**Excerpt**.
# Feasibility and optimality conditions in linear programming

Would anyone please explain in more details (examples or graphical illustrations) these optimal and feasible conditions for linear programming.

Assume that we have the following linear program:

$$z= \min {c'x : Ax=b, x \geq 0}$$

The basis B is the optimal feasible solution if it satisfies two conditions:

• Feasibility: $B^{-1}b \geq 0$
• Optimality: c' $\geq$ $c_{B}'B^{-1}$A.

Many thanks.

**Work order**.
Using the post on feasibility and optimality conditions in linear programming, answer these short questions.
(a) Besides graphical illustrations, what does the post mention in parentheses as a way of giving more details?
(b) In the linear program, what constraint is placed on x alone?
(c) Which inequality is listed next to "Feasibility"?

**Input data**.
39.883", "Pt 5.790 3.857 44.382", "Pt 3.865 1.922 44.335", "Si 3.865 3.857 42.878", "Pt 0.015 5.774 41.278", "Pt 5.789 3.858 41.383", "Si 5.789 5.714 39.883", "Pt 5.790 0.008 44.294", "Pt 3.865 5.792 44.334", "Si 3.865 0.008 42.795", "Pt 3.865 5.785 47.395", "Pt 1.940 3.857 47.384", "Si 1.940 5.806 45.875", "Pt 1.940 0.007 50.466", "Pt 0.015 5.782 50.455", "Si 0.015 0.007 48.942", "Pt 0.015 1.932 53.533", "Pt 5.790 0.007 53.533", "Si 5.790 1.941 52.008", "Si 3.866 3.856 55.066", "Pt 3.865 1.929 47.395", "Pt 1.940 0.007 47.409", "Si 1.940 1.908 45.875", "Pt 1.940 3.857 50.441", "Pt 0.015 1.932 50.455", "Si 0.015 3.857 48.928", "Pt 0.015 5.781 53.533", "Pt 5.790 3.857 53.533", "Si 5.790 5.773 52.008", "Si 3.866 0.006 55.066", "Pt 0.015 5.785 47.395", "Pt 5.790 3.857 47.384", "Si 5.790 5.806 45.875", "Pt 5.790 0.007 50.466", "Pt 3.865 5.782 50.455", "Si 3.865 0.007 48.942", "Pt 3.865 1.932 53.533", "Pt 1.940 0.007 53.533", "Si 1.940 1.941 52.008", "Si 0.016 3.856 55.066", "Pt 0.015 1.929 47.395", "Pt 5.790 0.007 47.409", "Si 5.790 1.908 45.875", "Pt 5.790 3.857 50.441", "Pt 3.865 1.932 50.455", "Si 3.865 3.857 48.928", "Pt 3.865 5.781 53.533", "Pt 1.940 3.857 53.533", "Si 1.940 5.773 52.008", "Si 0.016 0.006 55.066"], "doped": ["Si 3.554 3.857 8.100", "Si 3.902 5.782 9.385", "Si 5.823 1.932 10.745", "Si 5.786 3.857 12.105", "Si 0.011 0.007 13.466", "Si 0.014 1.931 14.828", "Si 1.939 5.781 16.189", "Si 1.939 0.006 17.550", "Si 3.554 0.007 8.100", "Si 3.902 1.932 9.385", "Si 5.823 5.781 10.745", "Si 5.786 0.007 12.105", "Si 0.011 3.856 13.466", "Si 0.014 5.781 14.828", "Si 1.939 1.931 16.189", "Si 1.939 3.856 17.550", "Si 7.404 3.857 8.100", "Si 0.053 5.782 9.385", "Si 1.973 1.932 10.745", "Si 1.936 3.857 12.105", "Si 3.861 0.007 13.466", "Si 3.863 1.931 14.827", "Si 5.787 5.781 16.189", "Si 5.787 0.006 17.551", "Si 7.404 0.008 8.100", "Si 0.053 1.932 9.385", "Si 1.973 5.782 10.745", "Si 1.936 0.007 12.105", "Si 3.861 3.856 13.465", "Si 3.863 5.781 14.827", "Si 5.787 1.931 16.189", "Si 5.787 3.856 17.550", "H 2.081 3.857 7.897", "H 4.121 3.857 6.727", "H 2.081 0.006 7.898", "H 4.120 0.007 6.726", "H 0.270 3.857 6.727", "H 5.930 3.857 7.898", "H 5.931 0.008 7.897", "H 0.271 0.008 6.727", "Si 3.863 3.855 18.913", "Si 3.863 5.779 20.277", "Si 5.791 1.930 21.636", "Si 5.794 3.855 22.998", "Si 0.013 0.005 24.363", "Si 0.013 1.925 25.733", "Si 1.951 5.781 27.083", "Si 1.969 0.006 28.447", "Si 3.862 3.855 29.812", "Si 3.863 0.006 18.915", "Si 3.863 1.931 20.277", "Si 5.791 5.780 21.635", "Si 5.790 0.005 22.997", "Si 0.013 3.855 24.373", "Si 0.013 5.786 25.734", "Si 1.951 1.929 27.083", "Si 1.942 3.855 28.443", "Si 3.862 0.006 29.878", "Si 0.013 3.856 18.911", "Si 0.014 5.781 20.271", "Si 1.935 1.931 21.635", "Si 1.932 3.855 22.998", "Si 3.863 0.006 24.354", "Si 3.863 1.934 25.709", "Si 5.774 5.781 27.083", "Si 5.755 0.005 28.448", "Si 0.012 3.856 29.795", "Si 0.013 0.006 18.910", "Si 0.013 1.930 20.271", "Si 1.935 5.780 21.636", "Si 1.936 0.006 22.997", "Si 3.863 3.855 24.347", "Si 3.863 5.776 25.708", "Si 5.774 1.929 27.083", "Si 5.782 3.855 28.442", "Si 0.012 0.006 29.740", "Si 3.862 5.740 31.223", "Si 5.840 1.943 32.529", "Si 6.047 3.856 33.900", "Si 0.013 0.006 35.230", "Si 0.013 2.274 36.252", "Si 1.913 5.059 37.623", "Si 3.863 1.971 31.222", "Si 5.839 5.768 32.530", "Si 5.793 0.006 33.875", "C 0.012 3.857 35.011", "Si 0.013 5.437 36.251", "Si 1.913 2.653 37.623", "Pt 3.864 1.940 41.242", "Pt 1.937 0.006 41.187", "Si 1.909 1.997 39.880", "Pt 1.943 3.856 44.381", "Pt 0.015 1.921 44.347", "Si 0.015 3.856 42.888", "Pt 3.864 5.772 41.242", "Pt 1.938 3.856 41.379", "Si 1.908 5.715 39.880", "Pt 1.944 0.006 44.295", "Pt 0.015 5.790 44.347", "Si 0.015 0.006 42.810", "Si 0.012 5.812 31.114", "Si 1.885 1.944 32.529", "Si 1.679 3.856 33.900", "Si 3.862 0.007 35.257", "Si 3.863 2.040 36.472", "Si 5.813 5.059 37.624", "Si 0.012 1.899 31.114", "Si 1.884 5.769 32.529", "Si 1.932 0.007 33.875", "Si 3.863 3.857 34.994", "Si 3.863 5.672 36.472", "Si 5.813 2.653 37.624", "Pt 0.015 1.939 41.308", "Pt 5.792 0.006 41.187", "Si 5.820 1.997 39.880", "Pt 5.786 3.856 44.381", "Pt 3.865 1.922 44.320", "Si 3.865 3.856 42.861", "Pt 0.015 5.773 41.309", "Pt 5.791 3.855 41.379", "Si 5.820 5.715 39.880", "Pt 5.786 0.006 44.295", "Pt 3.865 5.790 44.320", "Si 3.865 0.006 42.779", "Pt 3.865 5.784 47.399", "Pt 1.941 3.856 47.385", "Si 1.949 5.804 45.874", "Pt 1.940 0.007 50.465", "Pt 0.016 5.781 50.449", "Si 0.015 0.007 48.939", "Pt 0.016 1.932 53.533", "Pt 5.790 0.007 53.533", "Si 5.793 1.940 52.009", "Si 3.866 3.856 55.066", "Pt 3.865 1.928 47.399", "Pt 1.941 0.007 47.408", "Si 1.949 1.908 45.874", "Pt 1.941 3.857 50.442", "Pt 0.016 1.932 50.449", "Si 0.015 3.856 48.925", "Pt 0.016 5.781 53.533", "Pt 5.790 3.857 53.533", "Si 5.793 5.774 52.008", "Si 3.866 0.006 55.066", "Pt 0.015 5.784 47.388", "Pt 5.788 3.856 47.385", "Si 5.781 5.804 45.874", "Pt 5.790 0.007 50.465", "Pt 3.865 5.782 50.458", "Si 3.865 0.007 48.944", "Pt 3.865 1.932 53.533", "Pt 1.940 0.007 53.533", "Si 1.938 1.940 52.008", "Si 0.016 3.856 55.066", "Pt 0.015 1.928 47.388", "Pt 5.789 0.007 47.408", "Si 5.781 1.908 45.874", "Pt 5.790 3.857 50.442", "Pt 3.865 1.931 50.458", "Si 3.865 3.856 48.931", "Pt 3.865 5.781 53.533", "Pt 1.940 3.857 53.533", "Si 1.938 5.774 52.008", "Si 0.016 0.006 55.066"]}, "notes_on_the_results": {"warnings": ["In r²SCAN the fit leaves Pt₂Si under a mean pressure of 6.2 GPa, which can move a misfitting dopant's energy there by tenths of an eV from a relaxed film's.", "In r²SCAN a site about halfway to the interior of Si differs from the like site there by −0.12 eV, so that reference depends on its depth or its neighbours.", "Inside Pt₂Si, r²SCAN puts C 1.22 eV lower in place of Pt, so the main value from there isn't counted from its lowest site.", "In r²SCAN the segregation energy from Pt₂Si changes by −0.20 eV at the lower density, so the main value isn't a lone dopant's."]}, "run_times": ["r²SCAN relaxation in our DFT code, 22 runs (164 to 328 atoms): 177 to 833 s each on 16 vCPUs (AMD EPYC, Intel Xeon).", "search of the dopant's sites with the learned potential PET-MAD (164 atoms): 698 s on 16 vCPUs (AMD EPYC).", "r²SCAN single point in our DFT code, 24 runs (2 to 164 atoms): 3 to 648 s each on 16 vCPUs (AMD EPYC).", "HSE06 single point in our DFT code, 4 runs (164 atoms): 384 to 649 s each on 60 vCPUs (AMD EPYC, Intel Xeon).", "HSE06 single point in our DFT code, 4 runs (164 atoms): 344 to 411 s each on 32 vCPUs (AMD EPYC).", "r²SCAN single point in our DFT code, 4 runs (328 atoms): 191 to 366 s each on 32 vCPUs (AMD EPYC).", "r²SCAN band edges of a bulk crystal in our DFT code, 2 runs (2 atoms): 5 s each on 16 vCPUs (AMD EPYC).", "HSE06 band edges of a bulk crystal in our DFT code (2 atoms): 7 s on 16 vCPUs (AMD EPYC)."]}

**The completed task**.
(a) Examples
(b) $x \geq 0$
(c) $B^{-1}b \geq 0$